- _Things to do_:
1. According to the document excerpt on where creative ideas come from, to whom did Newton write the line about standing on the shoulders of Giants?
2. For each statement, say whether it agrees with the document excerpt on where creative ideas come from, answering yes or no and quoting the words that decide it: (a) Newton's theory of gravitation came out of two decades of his own research. (b) Newton was the first to use the metaphor of standing on the shoulders of Giants. (c) The inventor of the wheel worked without building on anything earlier.

- _Document excerpt_:

○ ○ ○ ○

Every now and then, someone asks me that question with which all artists are familiar: “Where do you get your ideas?”

How can you answer something like that? We often like to romanticize the creative process and imagine that we get our ideas in a sudden, magical flash of inspiration. We want to point to a single moment in time, some event, some particular sight or experience, which caused an idea to appear in our mind, fully formed, like famous apple which fell on Sir Isaac Newton’s head.

But that story about Isaac Newton and the apple isn’t entirely true. Newton himself liked to tell the story that the sight of an apple falling to the ground inspired him to formulate his theory of gravitation. In reality, his theory was the result of two decades of research by Newton himself, built upon the discoveries of all the great thinkers who came before him.

As Sir Isaac Newton once wrote to his rival Robert Hooke, “If I have seen a little further it is by standing on the shoulders of Giants.”

Incidentally, Newton borrowed that metaphor from twelfth-century French Neo-Platonist philosopher Bernard of Chartres.

Every new idea, every new invention, design, or work of art, builds upon the achievements of all those great inventors, designers, and artists of the past who were themselves building upon the works of those who came before them, back over through the centuries, a trail of inspiration reaching beyond recorded history.

Even the inventor of the wheel, that unknown thinker in fifth millennium BC Mesopotamia, was building on the work of those before.

Continuous creation, each new generation reaching higher and further, by building on the foundations laid by the previous generations.

Where do I get my ideas from? The most recent bit might be from a movie or book, or from something odd I saw, or from a complaint or need I observed, but that’s just the most recent bit. You might think of it as the last piece of a very large puzzle or maybe just the most noticeable piece, the metaphoric corner-piece with a little bit of sky in it.

I recently received an interesting message from another Second Life content creator who said…

“I am a little bothered by a recent release…. a few months ago I was at your main store and noticed the Orrery being worked on… a basic form, ofset sculpty prims, etc… a few months before that, I created such a device. I put it out of mond as you hadnt tried releasing any products, but now, it’s on the market. I am a bit put off that the basic form isn’t even changed.”

○ ○ ○ ○

- _Data to examine_:
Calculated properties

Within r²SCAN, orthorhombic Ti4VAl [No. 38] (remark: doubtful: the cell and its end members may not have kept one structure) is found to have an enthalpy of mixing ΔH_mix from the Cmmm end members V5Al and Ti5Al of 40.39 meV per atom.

○ ○ ○ ○

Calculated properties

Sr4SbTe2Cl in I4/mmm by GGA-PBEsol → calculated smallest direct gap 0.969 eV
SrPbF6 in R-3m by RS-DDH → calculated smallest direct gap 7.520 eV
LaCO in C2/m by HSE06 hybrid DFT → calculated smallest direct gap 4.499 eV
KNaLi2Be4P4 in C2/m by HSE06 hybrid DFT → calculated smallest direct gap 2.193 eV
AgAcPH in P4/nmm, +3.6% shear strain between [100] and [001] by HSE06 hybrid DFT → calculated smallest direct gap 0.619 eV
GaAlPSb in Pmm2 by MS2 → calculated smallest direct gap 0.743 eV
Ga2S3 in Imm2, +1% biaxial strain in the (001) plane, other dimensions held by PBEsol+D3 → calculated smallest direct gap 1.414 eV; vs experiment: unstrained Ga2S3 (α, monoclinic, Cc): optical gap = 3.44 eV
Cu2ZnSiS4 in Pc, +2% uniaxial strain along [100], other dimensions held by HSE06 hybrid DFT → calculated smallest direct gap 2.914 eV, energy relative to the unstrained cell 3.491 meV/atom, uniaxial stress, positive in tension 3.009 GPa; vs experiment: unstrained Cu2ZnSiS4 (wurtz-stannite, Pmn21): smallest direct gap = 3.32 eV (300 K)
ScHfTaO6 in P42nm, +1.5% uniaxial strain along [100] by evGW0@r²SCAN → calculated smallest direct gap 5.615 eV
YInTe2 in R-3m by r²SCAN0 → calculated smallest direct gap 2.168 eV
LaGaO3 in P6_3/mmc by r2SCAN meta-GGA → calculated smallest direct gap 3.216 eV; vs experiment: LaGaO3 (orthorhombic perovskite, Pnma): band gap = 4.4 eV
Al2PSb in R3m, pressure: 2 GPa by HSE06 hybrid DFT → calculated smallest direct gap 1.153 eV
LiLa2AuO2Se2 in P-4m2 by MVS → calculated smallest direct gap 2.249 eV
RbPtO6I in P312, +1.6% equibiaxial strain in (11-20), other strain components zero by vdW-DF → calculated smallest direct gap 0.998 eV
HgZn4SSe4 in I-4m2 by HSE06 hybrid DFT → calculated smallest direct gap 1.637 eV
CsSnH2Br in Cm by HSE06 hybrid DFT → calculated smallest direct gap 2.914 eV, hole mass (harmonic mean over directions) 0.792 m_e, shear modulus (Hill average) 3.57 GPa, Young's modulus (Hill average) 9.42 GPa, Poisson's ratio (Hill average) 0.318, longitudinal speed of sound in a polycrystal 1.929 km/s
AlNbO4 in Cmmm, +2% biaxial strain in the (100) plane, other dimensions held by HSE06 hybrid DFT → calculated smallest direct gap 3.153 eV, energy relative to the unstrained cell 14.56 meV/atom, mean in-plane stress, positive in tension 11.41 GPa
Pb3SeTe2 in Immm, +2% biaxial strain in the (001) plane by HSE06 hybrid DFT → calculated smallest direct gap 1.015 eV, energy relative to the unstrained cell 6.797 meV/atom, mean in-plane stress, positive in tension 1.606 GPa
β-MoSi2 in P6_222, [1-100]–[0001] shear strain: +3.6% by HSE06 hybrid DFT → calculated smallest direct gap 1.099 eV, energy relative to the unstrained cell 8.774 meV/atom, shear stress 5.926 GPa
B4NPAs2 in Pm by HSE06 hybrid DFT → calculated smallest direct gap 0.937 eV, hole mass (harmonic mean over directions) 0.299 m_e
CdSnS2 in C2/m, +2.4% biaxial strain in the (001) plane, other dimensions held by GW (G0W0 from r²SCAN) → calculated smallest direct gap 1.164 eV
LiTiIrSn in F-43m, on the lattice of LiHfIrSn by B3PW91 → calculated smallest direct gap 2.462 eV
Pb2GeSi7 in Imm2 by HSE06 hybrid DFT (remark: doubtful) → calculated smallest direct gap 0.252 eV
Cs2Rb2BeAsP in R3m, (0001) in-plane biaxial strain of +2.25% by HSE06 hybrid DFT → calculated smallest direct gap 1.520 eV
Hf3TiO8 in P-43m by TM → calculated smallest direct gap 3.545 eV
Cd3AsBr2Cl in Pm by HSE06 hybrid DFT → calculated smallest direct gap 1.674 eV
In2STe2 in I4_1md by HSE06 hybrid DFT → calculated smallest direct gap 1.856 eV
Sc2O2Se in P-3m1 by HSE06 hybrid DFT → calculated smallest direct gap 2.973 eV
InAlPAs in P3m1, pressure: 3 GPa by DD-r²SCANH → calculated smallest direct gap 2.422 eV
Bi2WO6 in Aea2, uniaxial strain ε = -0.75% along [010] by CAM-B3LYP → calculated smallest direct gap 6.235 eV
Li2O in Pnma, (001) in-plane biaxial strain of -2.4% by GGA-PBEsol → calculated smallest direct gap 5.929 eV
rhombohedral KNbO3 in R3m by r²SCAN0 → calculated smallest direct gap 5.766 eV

○ ○ ○ ○

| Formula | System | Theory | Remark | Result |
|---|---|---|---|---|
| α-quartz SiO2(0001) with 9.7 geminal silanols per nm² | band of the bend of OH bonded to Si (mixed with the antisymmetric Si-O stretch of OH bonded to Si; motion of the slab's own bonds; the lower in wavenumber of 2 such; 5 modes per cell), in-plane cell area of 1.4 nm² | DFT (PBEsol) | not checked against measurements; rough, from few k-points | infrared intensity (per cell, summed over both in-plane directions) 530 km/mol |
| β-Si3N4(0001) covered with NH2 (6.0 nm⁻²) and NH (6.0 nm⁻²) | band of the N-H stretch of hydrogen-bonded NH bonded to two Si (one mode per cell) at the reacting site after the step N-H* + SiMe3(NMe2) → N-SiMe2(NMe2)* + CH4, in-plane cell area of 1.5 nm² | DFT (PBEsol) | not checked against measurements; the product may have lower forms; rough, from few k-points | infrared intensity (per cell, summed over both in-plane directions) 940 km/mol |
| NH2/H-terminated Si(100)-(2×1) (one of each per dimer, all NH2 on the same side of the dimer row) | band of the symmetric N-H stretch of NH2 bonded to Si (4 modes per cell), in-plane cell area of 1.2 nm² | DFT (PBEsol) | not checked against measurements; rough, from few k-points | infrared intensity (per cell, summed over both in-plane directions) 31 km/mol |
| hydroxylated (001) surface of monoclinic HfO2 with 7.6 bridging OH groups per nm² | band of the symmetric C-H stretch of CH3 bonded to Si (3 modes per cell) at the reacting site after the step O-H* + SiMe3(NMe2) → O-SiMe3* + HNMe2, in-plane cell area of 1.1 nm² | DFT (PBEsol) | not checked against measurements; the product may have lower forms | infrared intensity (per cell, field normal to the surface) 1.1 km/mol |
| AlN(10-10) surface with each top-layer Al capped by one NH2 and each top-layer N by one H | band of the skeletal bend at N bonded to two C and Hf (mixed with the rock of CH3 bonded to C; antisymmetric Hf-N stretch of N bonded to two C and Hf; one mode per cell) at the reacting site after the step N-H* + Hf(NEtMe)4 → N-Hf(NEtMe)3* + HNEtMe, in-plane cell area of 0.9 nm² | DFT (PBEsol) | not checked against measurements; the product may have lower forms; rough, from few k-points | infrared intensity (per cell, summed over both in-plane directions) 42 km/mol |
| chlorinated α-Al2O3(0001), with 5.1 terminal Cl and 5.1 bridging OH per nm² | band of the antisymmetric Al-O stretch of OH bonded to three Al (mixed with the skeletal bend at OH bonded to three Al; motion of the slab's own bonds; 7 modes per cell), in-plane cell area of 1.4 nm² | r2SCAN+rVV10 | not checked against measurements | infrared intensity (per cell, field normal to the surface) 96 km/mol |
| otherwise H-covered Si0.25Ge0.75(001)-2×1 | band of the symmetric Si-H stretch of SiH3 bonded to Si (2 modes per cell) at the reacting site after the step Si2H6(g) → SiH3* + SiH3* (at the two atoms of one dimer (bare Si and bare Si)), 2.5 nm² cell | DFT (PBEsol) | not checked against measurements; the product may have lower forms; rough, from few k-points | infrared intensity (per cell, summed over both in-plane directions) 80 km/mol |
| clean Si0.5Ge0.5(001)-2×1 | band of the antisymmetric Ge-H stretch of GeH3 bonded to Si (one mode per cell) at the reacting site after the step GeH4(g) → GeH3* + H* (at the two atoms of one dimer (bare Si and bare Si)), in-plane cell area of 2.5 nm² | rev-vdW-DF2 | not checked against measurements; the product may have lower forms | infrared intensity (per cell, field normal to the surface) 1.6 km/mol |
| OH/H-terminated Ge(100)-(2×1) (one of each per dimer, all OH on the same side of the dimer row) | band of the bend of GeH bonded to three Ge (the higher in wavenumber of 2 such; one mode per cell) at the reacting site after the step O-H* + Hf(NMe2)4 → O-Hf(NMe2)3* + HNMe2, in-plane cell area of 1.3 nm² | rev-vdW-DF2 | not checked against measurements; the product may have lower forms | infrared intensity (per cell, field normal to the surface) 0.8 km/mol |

○ ○ ○ ○

- _Solutions per task_:
1. His rival Robert Hooke.

2. (a) Yes: "his theory was the result of two decades of research by Newton himself". (b) No: "Newton borrowed that metaphor from twelfth-century French Neo-Platonist philosopher Bernard of Chartres". (c) No: "was building on the work of those before".